Barry Cooper, professor of pure mathematics at the University of Leeds, co-authored books on World War II Bletchley Park code-breaker Alan Turing and his theories.
He became one of the world’s foremost experts on Turing, giving interviews and talks internationally.
Cooper was also leading figure in the 1970s in the Chile Solidarity Campaign.
After the CIA-assisted 1973 military coup in Chile, hundreds of political prisoners were saved from execution by being welcomed to European countries, including Britain.
Cooper was active in welcoming dozens of Chilean refugees to Leeds, helping them find homes and work. Some arrived with only a carrier bag and a guitar, and first point of refuge was Leeds Trades Club in Savile Mount.
Three generations of some Chilean families have reason to be thankful for Cooper’s activism.
He grew up in Bognor Regis and attended Chichester Grammar School, during which time he played scrum-half for the under-16s England rugby team. He won a scholarship to study mathematics at Oxford University. After graduating in 1966, he threw himself into academia and spent two years as a lecturer at UC Berkeley in the US.
Returning to Leeds in the 1970s he combined working as a mathematician at the university with politics and community activism.
He was candidate in local elections for the Communist Party of Great Britain.

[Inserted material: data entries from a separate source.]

Crystal record: La2SbTe (Fd-3m)

This crystal was modelled from Y2SbTe (R-3m) by rearranging the Sb and Te atoms into a pattern of space group Fd-3m, then replacing Y by La.

Method
Structure relaxed by PBEsol in the program VASP. Relaxed separately: the machine-learned potential PET-MAD-S 1.6.

Computing times, on virtual CPUs of a shared AMD EPYC server
Method | k-points | One run
PBEsol (VASP) | 5×5×5 | 3.1 min on 12 CPUs
r2SCAN (VASP) | 5×5×5 | 13 min on 8 CPUs
PET-MAD-S 1.6 | n/a | under 1 s on 1 CPU
One run is the wall time to compute the 16-atom cell from scratch, at fixed geometry with those k-points, plus any analysis of its bands, orbitals and charges, which differs between methods.

The density of states is a broadened average over interpolated bands, and can be 20% or more from the value at the Fermi level itself.

Structure
The crystal is cubic (Fd-3m). Its primitive cell in POSCAR format:
La2SbTe
1.0
-4.5503 -2.6224 7.4173
0.0041 -5.2472 -7.4206
4.538 -2.6248 7.4239
La Sb Te
8 4 4
Direct
0.76 0.749 0.751
0.7555 0.2445 0.2555
0.251 0.749 0.26
0.251 0.24 0.751
0.7555 0.7535 0.2555
0.7555 0.2445 0.7465
0.251 0.749 0.751
0.2465 0.2445 0.2555
0.0033 0.9967 0.0033
0.0033 0.4967 0.5033
0.5033 0.9967 0.5033
0.0033 0.9967 0.5033
0.5033 0.4967 0.0033
0.0033 0.4967 0.0033
0.5033 0.9967 0.0033
0.5033 0.4967 0.5033

Properties
Formation energy (eV/atom): PBEsol gives −1.464, PET-MAD-S 1.6 gives −1.744
Volume per atom (Å³): PBEsol gives 33.18, PET-MAD-S 1.6 gives 34.63
Bulk modulus (GPa): PET-MAD-S 1.6 gives 52
Density of states within 0.4 eV of E_F (states/eV per atom): PBEsol gives 0.46

It has no band gap in PBEsol, and the states at the Fermi level are mainly La d and La f.

Stability
At 0 K, PET-MAD-S 1.6 finds no imaginary vibration at the zone centre.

His many interests included jazz, and he co-founded Leeds Jazz which brought artists to the city of the calibre of Courtney Pine, Paul Motian, Archie Shepp and Jan Garbarek. He was also keen on marathon running.
Academic tributes included one from Alexandre Borovik of the London Mathematical Society’s De Morgan Forum.
Borovik wrote: “He was a major figure in computability theory, especially degree theory, also exploring in the last 10-15 years wider and more philosophical ramifications.
“Barry had been exceptionally energetic in recent years, and died with several papers and books still in progress. He played a leading role in developing Computability in Europe, of which he was president, and also by chairing the Turing Centenary Advisory Committee, [which] helped to drive the international and hugely successful Turing Centenary in 2012.”
Cooper leaves his first partner Sue Buckle and their two daughters, Carrie and Shirin, and his wife Kate Cooper and their two sons Evan and Mark.